News - Etfs
Supporters of ETFs counter Fundsmith founder’s short selling claims.
In his latest note, ETFs – Worse Than I Thought, Fundsmith founder Terry Smith warned ETFs risk being mis-sold, with retail investors potentially mistaking them for index tracker funds. Smith raised a number of concerns about ETFs, including the swap-based funds.
However, he said the more “pernicious danger” with ETFs is the ability to trade them in the secondary market, allowing traders to short the funds. However, investors believe Smith’s short-selling argument is flawed. We offered ETF supporters the chance to respond.
"In an ETF a short seller can always rely on the process of creating shares to ensure he can deliver. This leads to the possibility of buying an ETF share from a short seller when no new share has yet been created." |
Founder and CIO at TCF Fund Managers
“In order for a new ETF share to be created, a basket of stocks has to first of all be delivered to the ETF. An ETF share cannot be created out of nowhere.
“If somebody buys an ETF and they are buying it in the secondary market, obviously someone on the other side is selling it to them. So the seller is either someone who already owns it, or has gone short and is borrowing the share from somewhere, otherwise that trade will immediately fail, because he will not be able to pass the share on to the buyer.
“I cannot see the problem – it is the same as going short in any stock. Every seller will have owned the stock, or borrowed it from someone else, in the normal way. I cannot see the issue.
“His point – which applies to short selling in general – that if there is a lot of short interest in an ETF, and all those investors close their shorts out, that will drive the price up. However this is a general issue with short selling that also affects equities.
Head of ETF strategy for Lyxor AM
“When you borrow shares and sell them in the market place, someone has to buy them. If you turn up on the exchange and buy 500 shares, it does not mean someone goes off and creates 500 shares. For example, if Vodafone trades 50 million shares a day, no new shares have been created – they do not come from the company.

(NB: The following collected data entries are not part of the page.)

DFT results

TiNb2Ga2, slab model of the (100) surface, about 14 Å thick (on the ordered crystal's own axes) by DFT-HSE06 (remark: doubtful: the cells may be in different spin or electronic states, so their differences needn't come from the stated change) → electronic density of states near the Fermi level (within about 0.2 eV) 0.630 states/eV per atom
(1 1 0)-oriented Ta2Ru3 surface [No. 139], 8.9 Å film by rMS-RPBEl (remark: doubtful: it includes the strain energy of another functional's geometry) → surface energy γ 2.51 J/m^2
Calculated properties

Ru4TiO8 (space group C2/m, No. 12) | r²SCAN | mean distance between the Ru site and its first-shell neighbors 2.003 angstrom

When AlBNP [P3m1, No. 156] ((0001)-plane biaxial strain: -3%) is calculated with DFT-PBE, the average volume per atom is 11.0 Å³ per atom.

When Ni (Fm-3m) is measured, the volume is 10.94 Å³/atom (diffraction). We ran DFT (LDA) on nickel (antiferromagnetic order between adjacent (001) planes) and found that its average volume per atom is 10.0 Å³ per atom.

When MgSnSb$_2$ [Ima2, No. 46] is calculated with PET-OMat-S (machine-learned potential), the average volume per atom is 27.6 Å³ per atom.

We ran DFT-PBE on Ba$_2$Hf$_2$P$_3$Br$_3$ [P$\bar{6}$m2, No. 187] and found that its average volume per atom is 28.9 Å³ per atom.

We ran GFN1-xTB (tight binding) on PdNi$_3$Si$_4$ [Pm, No. 6] (under uniaxial strain of -2% in the [001] direction) (remark: doubtful: it relaxed to a cell whose proportions differ from the given one's by over 8%) and found that its average volume per atom is 14.3 Å³ per atom.

We ran PET-OMat-S (machine-learned potential) on Ta$_2$NbGe$_6$ [C222, No. 21] and found that its average volume per atom is 16.5 Å³ per atom.

When HfZrSe$_4$ [P$\bar{4}$m2, No. 115] (P = 2 GPa) is calculated with PET-OMAD-S (machine-learned potential), the average volume per atom is 22.6 Å³ per atom.

When In2AlAsSb2 [Imm2] (-1.5% biaxial strain in the (001) plane) is calculated with SevenNet-0 (machine-learned potential), the average volume per atom is 31.3 Å³ per atom.

We ran DFT-PBEsol on sodium metaantimonite [R$\bar{3}$m, No. 166] and found that its average volume per atom is 14.2 Å³ per atom.

When CoIr$_2$Si$_6$ [P$\bar{3}$m1, No. 164] (under uniaxial strain of +2% in the [1$\bar{1}$00] direction) is calculated with PET-MAD-S 1.6 (machine-learned potential), the average volume per atom is 14.4 Å³ per atom.

We ran MACE-MPA-0 (machine-learned potential) on Pb$_2$SbNbO$_6$ [Amm2, No. 38] and found that its average volume per atom is 19.8 Å³ per atom.

We ran EAM (force field) on TiTa [R-3m] and found that its average volume per atom is 17.7 Å³ per atom.

We ran PET-MAD-S 1.6+D3(BJ) (machine-learned potential) on Sr2GaSbO6 [Fm-3m] (-1% biaxial strain in the (110) plane) and found that its average volume per atom is 11.9 Å³ per atom.

In experiments on unstrained NaCuO (I4/mmm), the volume is 15.27 Å³/atom (diffraction). We ran SevenNet-l3i5 (machine-learned potential) on NaCuO [I4/mmm] (-3% biaxial strain in the (100) plane) and found that its average volume per atom is 14.9 Å³ per atom.

We ran PET-OMAD-S+D3(BJ) (machine-learned potential) on CdZn$_3$O$_4$ [Cm, No. 8] (under uniaxial strain of +1% in the [100] direction) and found that its average volume per atom is 12.6 Å³ per atom.

When InNa$_3$O$_2$ [Pmmm, No. 47] is calculated with MACE-MPA-0 (machine-learned potential), the average volume per atom is 17.8 Å³ per atom.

Simulation summary

Formula	Space group	Case	Functional	Remark	Er–Si bond-stretching force constant k (3 closest Si among the neighbours of Er and of its original site) [eV/Å²]	Er–Si stretching force constant for the 4th nearest Si among the neighbors of Er and of its initial site [eV/Å²]
diamond cubic Si	Fd-3m	Er on Si's site, charge -1, Er relaxed off the site	r2SCAN meta-GGA	rough, as an atom is too loosely held to be harmonic	6.0	4.5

DFT results

r²SCAN gives a dilute solid solution of silicon in orthorhombic Ta3W [#71] an enthalpy of dissolution per Si atom of -0.47 eV, an enthalpy of dissolution per Si atom at saturation of 1.45 eV and a Si-induced volume change per dopant atom of -2.4 Å^3.

HSE gives a neutral O monovacancy in triclinic Y4Zr3O12 [#1] a total magnetic moment difference (cell with one vacancy minus perfect cell) of 0.00 Bohr magnetons.

r²SCAN gives tetragonal Ni5Zn2Si [#139] an E_form of -0.3 eV/atom.

RPBE gives orthorhombic Mn11Pb8 (100) [#62] a RPBE ΔE_ads(*H) of -0.55 eV, a RPBE ΔE_ads(*S) of -2.33 eV and a RPBE adsorption energy difference E_ads(H) − E_ads(S) of 1.77 eV.

r²SCAN predicts that the (112) surface of ZrPtGa [Pnma] has a workfunction of 4.3 eV.

r2SCAN+U+rVV10 gives double perovskite Ba2NiMoO6 a crystal density of 6.72 g/cm³ and a formation energy ΔEcp relative to the most competing phases of -34 meV/atom.

r2SCAN+U, scaled to measurement predicts that rhombohedral Mg2GaSbO6 [#146] has a r2SCAN+U-derived photon energy of Mn(II) emission of 1.86 eV.

PBEsol ΔSCF, scaled to measurement predicts that YAP (YAlO3) has a position of the lowest-energy 4f-5d absorption band of trivalent cerium of 4.13 eV and a photon energy of Ce(III) 5d-4f luminescence of 3.63 eV.

r²SCAN gives hexagonal KNb3S6 [#187] a crystal density of 4.20 g/cm³, a formation energy ΔEcp relative to the most competing phases of 97 meV/atom, an atomization energy per atom of 5.05 eV/atom and a DOS at EF of 0.44 per eV per atom.

G0W0@r2SCAN predicts that Er4Zr3O12 [P-1] (start: r²SCAN) (remark: 4f levels left out) has a lowest direct Eg^QP (G0W0 from r2SCAN) of 6.56 eV and a G₀W₀/r²SCAN gap difference Eg(direct) − Eg(fundamental) of 0.12 eV.

r²SCAN predicts that orthorhombic Mg2HfIr3 [#65] has a V/N of 16 Å³ per atom.

DD-r2SCANH with spin-orbit coupling gives tetragonal CuInSnS4 [#95] a smallest vertical gap relative to the band gap Eg, both from DD-r2SCANH of 0.14 eV.

r²SCAN predicts that monoclinic Ag2TeO4 (001) [#15] (remark: may be polar) has a surface energy σ of 0.7 J m⁻².

r²SCAN predicts that orthorhombic La2Pd4Ga3 (130) [#64] has a workfunction of 3.4 eV.

r2SCAN+rVV10 gives tetragonal NaAg4F5 [#139] a crystal density of 6.51 g/cm³, a formation energy ΔEcp relative to the most competing phases of 32 meV/atom and an atomization energy per atom of 3.32 eV/atom.

r2SCAN+rVV10 predicts that tetragonal SrNi4As2 [#136] has a crystal density of 7.70 g/cm³, a formation energy ΔEcp relative to the most competing phases of 100 meV/atom, an atomization energy per atom of 4.41 eV/atom and a DOS at EF of 0.83 per eV per atom.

Calculated properties

Q: What does DD-RSH-CAM give for zinc at an interstitial site in tetragonal lead titanium oxide [P4mm, #99] (remark: a lower state may be missing; this method missed its lab check)?
A: The double donor level (+2/+1) above E_v is 2.70 eV and the double donor level (+2/+1) below E_c is 1.18 eV.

DFT results

beta-NaN3, Na_i[0], 32-atom simulation cell, N-rich chemical potentials / GGA-PBEsol / formation energy 2.30 eV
GGA-PBEsol run on MnFeNi6 [P4/mmm] finished: mean atomic volume = 10.7 Å³ per atom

“Short selling, as with equities, is a way of creating market efficiency. We do not believe it is a bad practice; in fact, we think it would help the overall liquidity and tightness of pricing to be able to have an efficient borrow market.

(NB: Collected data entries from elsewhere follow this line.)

First-principles data

According to PET-OMat-S (machine-learned potential), CaZnTe2 (R-3m) has a volume of 28 A^3/atom. According to revPBE, Sn2Ge2SeTe3 (Cm) has a volume of 31 A^3/atom. Experimentally, BN (F-43m) at ambient pressure has a volume of 5.91 Å³/atom (diffraction). At the LDA level, boron nitride (BN) (P-6m2) (at 4 gigapascals) shows a volume of 8 A^3/atom. At the PET-MAD-S 1.6 (machine-learned potential) level, rhombohedral Ba2BiTaO6 (-2% biaxial strain parallel to (0001)) shows a volume of 15 A^3/atom. Measurements on unstrained GeCrTe3 (R-3) find a volume of 27.36 Å³/atom (270 K, diffraction). At the SevenNet-l3i5+D3(BJ) (machine-learned potential) level, GeCrTe3 (R-3) (-2% biaxial strain parallel to (0001)) shows a volume of 27 A^3/atom. According to PBE+U, Gd3Zn6Ga2 (I4mm) has a volume of 19 A^3/atom. According to PET-MAD-S 1.6 (machine-learned potential), NbMo (Pm-3m) has a volume of 17 A^3/atom. At the PET-OMat-S+D3(BJ) (machine-learned potential) level, InGaSe2 (P-6m2) shows a volume of 27 A^3/atom. According to PET-OMat-S (machine-learned potential), SiGe2N4 (I-42d) has a volume of 11 A^3/atom. When CaC2 (P-1) is measured, the volume is 16.32 Å³/atom (diffraction). At the r²SCAN level, calcium carbide-I (I4/mmm) shows a volume of 16 A^3/atom. At the AM05 level, Ta4N (Pm-3m) shows a volume of 15 A^3/atom. At the PET-OMat-S (machine-learned potential) level, Ru2PtNi (P4/mmm) (-2.4% uniaxial strain along [100]) shows a volume of 13 A^3/atom.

LiCa2Mg2B3N6 (Fmmm) by rev-vdW-DF2 (remark: doubtful: it includes the strain energy of another functional's geometry) => ΔH_mix relative to LiCa4B3N6 (Im-3m) and LiMg4B3N6 (Im-3m) -16.46 meV/atom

Simulation summary

r²SCAN+rVV10 predicts that the etch step (*Si)3SiF + F2(g) → (*Si)2SiF2 + *SiF (F2 breaking the Si-Si back bond) on Si(111), with one H on each top Si atom (1.15 nm² cell) has a ΔZPE of reaction (separated reactants → product) of 0.08 eV. r²SCAN+rVV10 predicts that the reaction GeCl2(g) → GeCl2* (addition to dangling bonds; the Ge atom bridges the two sites) at neighbouring atoms of two dimers in one row (bare Ge and bare Ge) on clean silicon (001) surface with a 2×1 reconstruction (surface supercell of 2.36 nm²) (remark: a state with two lone dangling bonds may have a lower, spin-polarized form) has a ΔZPE of reaction (separated reactants → product) of 0.05 eV.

DFT results

According to DFT (PBEsol), tetragonal CsLiHgSe₂ (I4̄m2) (remark: without LO-TO splitting) has a highest zone-center phonon frequency of 278 cm-1.
According to DFT (PBEsol), rhombohedral InGa₆P₅As₂ (R3m) (ε_[112̄0] = -2.25%, uniaxial) (remark: without LO-TO splitting) has a highest zone-center phonon frequency of 377 cm-1.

Formula & Space group & Case & experiment & Functional & Mean atomic volume [A^3/atom] \\
\hline
Lu$_4$N$_3$Sn & P6$_3$/mmc & - & - & DFT (r2SCAN) & 16.0 \\
rock salt hafnium nitride & - & without spin polarization & HfN (Fm-3m): volume 11.53 Å³/atom (diffraction) & r2SCAN+rVV10 & 11.5 \\
NaZnAs & P4/nmm & - & - & hybrid DFT (HSE06) & 20.5 \\
Bi3InSn2Se8 & C2/m & - & - & r2SCAN+rVV10 & 27.6 \\
AsInSe & Pnma & - & - & vdW-DF3-opt2 & 26.6 \\
InPt & P6$_3$/mmc & - & - & DFT (r2SCAN) & 20.3 \\
Mg$_4$SSe$_3$ & R3m & - & - & hybrid DFT (HSE06) & 25.5 \\
Ba$_2$MnO$_3$ & C2/c & - & Ba2MnO3 (Cc): volume 17.88 Å³/atom (diffraction) & DFT (r2SCAN) & 17.4 \\
delta-gallium selenide & - & - & volume 24.41 Å³/atom (diffraction) & r2SCAN+D4 & 24.7 \\
α-molybdenum digermanide & - & - & volume 15.65 Å³/atom (diffraction) & DFT (r2SCAN) & 15.7 \\
Ni$_3$O$_8$ & R$\bar{3}$ & - & - & DFT (r2SCAN) & 9.1 \\
BaSeO$_3$ (barium selenite) & P2$_1$/m & - & - & hybrid DFT (HSE06) & 17.7 \\
BaCd$_2$Sb$_2$ & P$\bar{3}$m1 & - & - & r2SCAN+rVV10 & 32.1 \\
F$_6$PdZr & R$\bar{3}$ & - & - & DFT (r2SCAN) & 15.4 \\
Mn$_2$O$_8$V$_3$ & C2/m & - & - & hybrid DFT (HSE06) & 10.9 \\
GeHf$_2$ & I4/mcm & - & - & DFT (r2SCAN) & 19.1 \\
CrGa$_4$ & Im$\bar{3}$m & - & - & DFT (r2SCAN) & 17.6 \\
Ti2InC & P63/mmc & - & - & r2SCAN+rVV10 & 14.9 \\
Ir$_3$Zn & Imm2 & - & - & DFT (PBEsol) & 13.9 \\
DyTh$_2$ & P$\bar{3}$m1 & - & - & DFT (r2SCAN) & 32.1 \\
Ag$_8$Hg$_4$MoSe$_{16}$Sn$_3$ & Cm & - & - & r2SCAN+rVV10 & 27.3 \\
PdZn$_4$ & I4/m & - & - & DFT (r2SCAN) & 13.9 \\
AgAs$_7$In$_{32}$P$_{24}$ & Cmm2 & - & - & r2SCAN+rVV10 & 26.1 \\
Hf$_3$IrN & Cmcm & - & - & DFT (r2SCAN) & 16.2 \\
MoO$_4$Sc & C2/m & - & - & DFT (r2SCAN) & 11.5 \\
SSbSc$_2$ & R$\bar{3}$m & - & - & r2SCAN+rVV10 & 21.1 \\
Ba$_2$S$_2$Se$_2$Si & P2$_1$/m & - & - & DFT (r2SCAN) & 29.1 \\
F$_5$NaSn & C2/c & - & - & DFT (r2SCAN) & 15.5 \\
BiTi2O6 & P-31m & - & - & DFT (r2SCAN) & 11.8 \\
MgRuGe & P4/nmm & - & - & DFT (r2SCAN) & 17.2 \\
BiS$_2$Sc$_4$ & Pnma & - & - & DFT (LDA) & 19.5 \\
BCo$_2$Fe$_2$Sm & Cmm2 & - & - & DFT (r2SCAN) & 13.1 \\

Simulation summary

HSE06 ΔSCF on r²SCAN geometries run on GaAs, zinc replacing gallium (Zn_Ga), charge -1, atom: As with 3 Ga at 2.43 Å and 1 Zn at 2.44 Å, 2.4 Å from the defect (remark: such values missed their lab check; one k-point can split like atoms by about 0.3 eV) finished: change in arsenic 3d binding energy from its perfect-crystal value = -0.54 eV
HSE06 ΔSCF run on overlayer of Al2O3 on (001)-oriented In0.5Ga0.5As terminated by cations, As atom (bonded to 2 Ga at 2.42 to 2.49 Å and 2 In at 2.64 to 2.66 Å; 4.0 Å from the defect's centre; 7.8 Å into the In0.5Ga0.5As from the interface) at an As vacancy (charge +1; 7.9 Å into the In0.5Ga0.5As from the interface) in a stack (remark: atoms' shifts narrowly missed their lab check; one small model of the interface; the alloy is an ordered stand-in) finished: As 3d core-level shift (CLS) from the mean binding energy inside the In0.5Ga0.5As in the absence of the defect = 0.41 eV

rhombohedral TiVC(11-20) slab (space group R3m, #160), slab thickness = 7.5 Å / r2SCAN / density of states within about 0.2 eV of the Fermi level: 0.855 states/eV per atom
rhombohedral Ag4Sn2Se5(10-11) slab (space group R-3m, #166), slab thickness = 3.6 Å / HSE06 / density of states within about 0.2 eV of the Fermi level: 0.482 states/eV per atom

“This is necessary to help people arbitrage what they feel are the price differences and it is this which keeps prices on exchange relatively tight, in the same way you can borrow stock as a market maker and therefore facilitate tight pricing.”
“There is no limit to the short selling that is possible in an ETF, in the same way there is in an equity.” |
Founder and CIO at TCF Fund Managers
“That is not true. Someone has to lend the short seller the stock, so the limit is the fact the lending market will eventually price the cost of borrowing at such a level people will not want to keep increasing the short position. This is the same as any other share.”